On April 14, the International Monetary Fund (IMF) published conclusions from Article IV consultation with Kazakhstan. The Fund praised Kazakhstan’s solid macroeconomic fundamentals such as keeping the 8% annual GDP growth average over the past decade and 2.5% annual growth of employment over the last three years. IMF welcomed gradual recovery of financial sector but also pointed out that recovery is timid as the return on assets ratio for the largest banks, excluding trouble-making banks BTA and Alliance, reached just 1% last year.
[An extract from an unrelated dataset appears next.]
false, "kinetic_energy": "H 54%, C 45%", "motion": "bends C₉H₈O₂N groups"}, {"frequency_cm-1": 1489, "symmetry": "Ag", "relative_intensity": null, "raman_active": true, "kinetic_energy": "H 78%, C 21%", "motion": "bends C₉H₈O₂N groups"}, {"frequency_cm-1": 1498, "symmetry": "Au", "relative_intensity": 3, "raman_active": false, "kinetic_energy": "H 78%, C 21%", "motion": "bends C₉H₈O₂N groups"}, {"frequency_cm-1": 1499, "symmetry": "Ag", "relative_intensity": null, "raman_active": true, "kinetic_energy": "H 61%, C 38%", "motion": "bends C₉H₈O₂N groups"}, {"frequency_cm-1": 1512, "symmetry": "Ag", "relative_intensity": null, "raman_active": true, "kinetic_energy": "H 67%, C 31%", "motion": "bends C₉H₈O₂N groups"}, {"frequency_cm-1": 1515, "symmetry": "Au", "relative_intensity": 2, "raman_active": false, "kinetic_energy": "H 74%, C 24%", "motion": "bends C₉H₈O₂N groups"}, {"frequency_cm-1": 1565, "symmetry": "Au", "relative_intensity": 11, "raman_active": false, "kinetic_energy": "C 85%", "motion": "stretches C–C"}, {"frequency_cm-1": 1571, "symmetry": "Ag", "relative_intensity": null, "raman_active": true, "kinetic_energy": "C 83%", "motion": "stretches C–C"}, {"frequency_cm-1": 1617, "symmetry": "Au", "relative_intensity": 9, "raman_active": false, "kinetic_energy": "C 77%"}, {"frequency_cm-1": 1620, "symmetry": "Ag", "relative_intensity": null, "raman_active": true, "kinetic_energy": "C 81%", "motion": "stretches C–C"}, {"frequency_cm-1": 1634, "symmetry": "Au", "relative_intensity": 61, "raman_active": false, "kinetic_energy": "C 80%"}, {"frequency_cm-1": 1651, "symmetry": "Ag", "relative_intensity": null, "raman_active": true, "kinetic_energy": "C 76%, N 17%"}, {"frequency_cm-1": 2099, "symmetry": "Au", "relative_intensity": 100, "raman_active": false, "kinetic_energy": "N 100%", "motion": "stretches N–N antisymmetrically"}, {"frequency_cm-1": 3062, "symmetry": "Ag", "relative_intensity": null, "raman_active": true, "kinetic_energy": "H 95%", "motion": "stretches C–H symmetrically"}, {"frequency_cm-1": 3064, "symmetry": "Au", "relative_intensity": 0, "raman_active": false, "kinetic_energy": "H 95%", "motion": "stretches C–H symmetrically"}, {"frequency_cm-1": 3096, "symmetry": "Ag", "relative_intensity": null, "raman_active": true, "kinetic_energy": "H 95%", "motion": "stretches C–H symmetrically"}, {"frequency_cm-1": 3096, "symmetry": "Au", "relative_intensity": 2, "raman_active": false, "kinetic_energy": "H 95%", "motion": "stretches C–H symmetrically"}, {"frequency_cm-1": 3115, "symmetry": "Au", "relative_intensity": 0, "raman_active": false, "kinetic_energy": "H 91%", "motion": "stretches C–H antisymmetrically"}, {"frequency_cm-1": 3115, "symmetry": "Ag", "relative_intensity": null, "raman_active": true, "kinetic_energy": "H 90%", "motion": "stretches C–H antisymmetrically"}, {"frequency_cm-1": 3148, "symmetry": "Au", "relative_intensity": 6, "raman_active": false, "kinetic_energy": "H 92%", "motion": "stretches C–H"}, {"frequency_cm-1": 3149, "symmetry": "Ag", "relative_intensity": null, "raman_active": true, "kinetic_energy": "H 92%", "motion": "stretches C–H"}, {"frequency_cm-1": 3157, "symmetry": "Au", "relative_intensity": 0, "raman_active": false, "kinetic_energy": "H 90%", "motion": "stretches C–H antisymmetrically"}, {"frequency_cm-1": 3157, "symmetry": "Ag", "relative_intensity": null, "raman_active": true, "kinetic_energy": "H 90%", "motion": "stretches C–H antisymmetrically"}, {"frequency_cm-1": 3161, "symmetry": "Ag", "relative_intensity": null, "raman_active": true, "kinetic_energy": "H 92%", "motion": "stretches C–H"}, {"frequency_cm-1": 3161, "symmetry": "Au", "relative_intensity": 0, "raman_active": false, "kinetic_energy": "H 92%", "motion": "stretches C–H"}, {"frequency_cm-1": 3183, "symmetry": "Ag", "relative_intensity": null, "raman_active": true, "kinetic_energy": "H 92%", "motion": "stretches C–H"}, {"frequency_cm-1": 3184, "symmetry": "Au", "relative_intensity": 1, "raman_active": false, "kinetic_energy": "H 92%", "motion": "stretches C–H"}, {"frequency_cm-1": 3197, "symmetry": "Au", "relative_intensity": 2, "raman_active": false, "kinetic_energy": "H 91%", "motion": "stretches C–H"}, {"frequency_cm-1": 3199, "symmetry": "Ag", "relative_intensity": null, "raman_active": true, "kinetic_energy": "H 91%", "motion": "stretches C–H"}]}, "ground_state": {"method": "r²SCAN+rVV10", "program": "dft", "energy_above_hull_meV_per_atom": 254, "magnetic_order": "antiferromagnetic"}, "notes_on_the_results": {"notes": ["The Born charges, as means over directions and each element's atoms, are 3.41 for Mn, 0.26 for C, −1.38 for O, −0.74 for N and 0.07 for H. A line's dipole needn't follow from the mean Born charges, since their principal values run from 2.08 to 4.47 for Mn, from −1.07 to 2.66 for C, from −3.41 to −0.33 for O and from −3.26 to 4.37 for N.", "The remaining notes are on the crystal's structure and ground state.", "Its volume ends 6% smaller than in the measured structure from which it began. The calculation leaves out thermal and zero-point expansion."]}, "run_times": {"this_property": ["r²SCAN+rVV10 finite-difference Γ-point phonons with their ground state (88 atoms, 24 k-points, spin-polarised): 2.6 h on 16 vCPUs (Intel Xeon).", "r²SCAN+rVV10 single point with Berry-phase polarisation, 133 runs (88 atoms, 45 k-points, spin-polarised): 14 s to 3.3 min each on 16 vCPUs, summing to 3.2 h.", "HSE06 single point (88 atoms, 8 k-points, spin-polarised): 2.4 min on 16 vCPUs (Intel Xeon).", "HSE06 DFPT permittivity and Born charges with their ground state (88 atoms, 8 k-points, further k-points of its own for the field's response, spin-polarised): 25 min on 32 vCPUs (Intel Xeon).", "Together these used 107 vCPU-hours."]}}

IMF directors focus mostly on financial sector vulnerabilities and medium-term risks for fiscal performance. Fund urged authorities to deal more decisively with the challenge of NPLs as resolution of this problem showed so far little progress. In particular, Fund called for redesigning Problem Loans Fund, which was created as part of Kazakhstan’s strategy to improve banks’ asset quality. IMF recommended also strict supervision on NLPs as well as further enhancement of liquidity and credit risk assessments. As far as monetary policy, IMF recommended the National Bank of Kazakhstan’s (NBK) to communicate more clearly with the market about its interest rate decisions and active market operations. Fund also suggested greater exchange rate flexibility.
Finally, the Fund reiterated its traditional key priority recommendations for Kazakhstan such as lowering the non-oil deficit in the medium fiscal framework and reducing Kazakhstan’s economy dependence on oil. In particular, IMF recommended including National Fund into fiscal accounts because recently announced large-scale public spending plans are not incorporated into budget. The Fund also warned authorities that consolidation of the private pension funds into recently established United Pension Fund could exacerbate fiscal risks. In this context, the IMF urged authorizes to adopt a market-based investment strategy for the pension’s assets and maintain individual accounts.